We’re moving away from the big studio. We’re moving away from the big company. Companies will only be able to cope with the pace of change by breaking down the vertical silos.
As corporate producers find themselves competing with prosumer content that is virtually free, they will face the challenge of finding a way to monetize their own content.
Branding will be important in any attempt to do this. Content producers must raise awareness of their personal brand in a world in which the branding of aggregators like YouTube has been superimposed on the creators’ brand.
Traditional media companies will only be able to survive if they go beyond copying prosumer trends to imagine the next innovations, the next trends and move to try them before the prosumers do.

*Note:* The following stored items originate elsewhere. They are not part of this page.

r²SCAN+rVV10 predicts that the (10-10) facet of Ba4Ge3S9Cl2 [P63] (terminated by S (out of BaS), with a half layer of Cl, Ba (out of BaS) and S beneath) has a surface relaxation Δz of the outer S atoms (relative to the slab center, outward positive) of -0.02 angstrom.
DD-RSH-CAM predicts that a carbon-on-nitrogen substitution (C_N) in Ca2NF [Fd-3m] has a (+/0) CTL above the VBM of 1.75 eV, a (+/0) CTL below the CBM of 2.10 eV, a (0/-) CTL above the VBM of 2.79 eV and a (0/-) CTL below the CBM of 1.06 eV.
r²SCAN with HSE06 band edges predicts that O vacancy in corundum-type Mg4Ta2O9 [P-3c1] (site 6f at 0.29 0 0.25, in the growth that favours it most) (remark: further charges may be stable) has a charge-state +2 formation energy (EF at the VB maximum) of -5.34 eV, a charge-state +1 formation energy (EF at the VB maximum) of -2.04 eV and a charge-state 0 formation energy (EF at the VB maximum) of 1.87 eV.
DD-RSH-CAM predicts that Cl on O's site in NaNO [P21/c] (site 4e at 0.03 0.15 0.86) has a (+/0) CTL above the VBM of 2.84 eV, a (+/0) CTL below the CBM of 4.70 eV, a (0/-) CTL above the VBM of 4.58 eV and a (0/-) CTL below the CBM of 2.96 eV.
First-principles data

triclinic Bi2O2(SO3) in P1 by r²SCANh → cell volume per atom 14.5 Å^3/atom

Simulation summary

Rh2CoNiTi2Al2 (Cmmm); r²SCAN+rVV10 (remark: doubtful: it includes the strain energy of another functional's geometry); formation energy: -0.74 eV atom⁻¹
Ti2TaNbO8 (Immm); MACE-MPA-0 (machine-learned potential); modulus of rigidity (Hill average): 78.01 GPa; VRH Young's modulus: 206.6 GPa; highest Γ-point phonon frequency of the simulation cell: 609.0 1/cm; excess enthalpy over a mechanical mixture of Cmmm TiTaO4 and Cmmm TiNbO4: -3.737 meV/atom; polycrystalline Poisson's ratio ν (Hill average): 0.324; speed of sound (longitudinal, polycrystalline): 7.071 km/s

Independent and prosumer content producers will be in a struggle with large traditional companies. In an era in which the traditional economics have scarcity have been superseded by the economics of digital abundance, the large companies have lost their advantage over the independents and prosumers.
As both large and small producers struggle to succeed in this new world, the winners will be those who connect more. New connections will yield new ideas and new patterns. Traditional media must recognize this and accelerate their contact with the new prosumer and independent producers.
These will be the new corporate and production organisms that emerge in the new world much as man emerged after asteroid wiped out the dinosaurs. The dawn of a new era.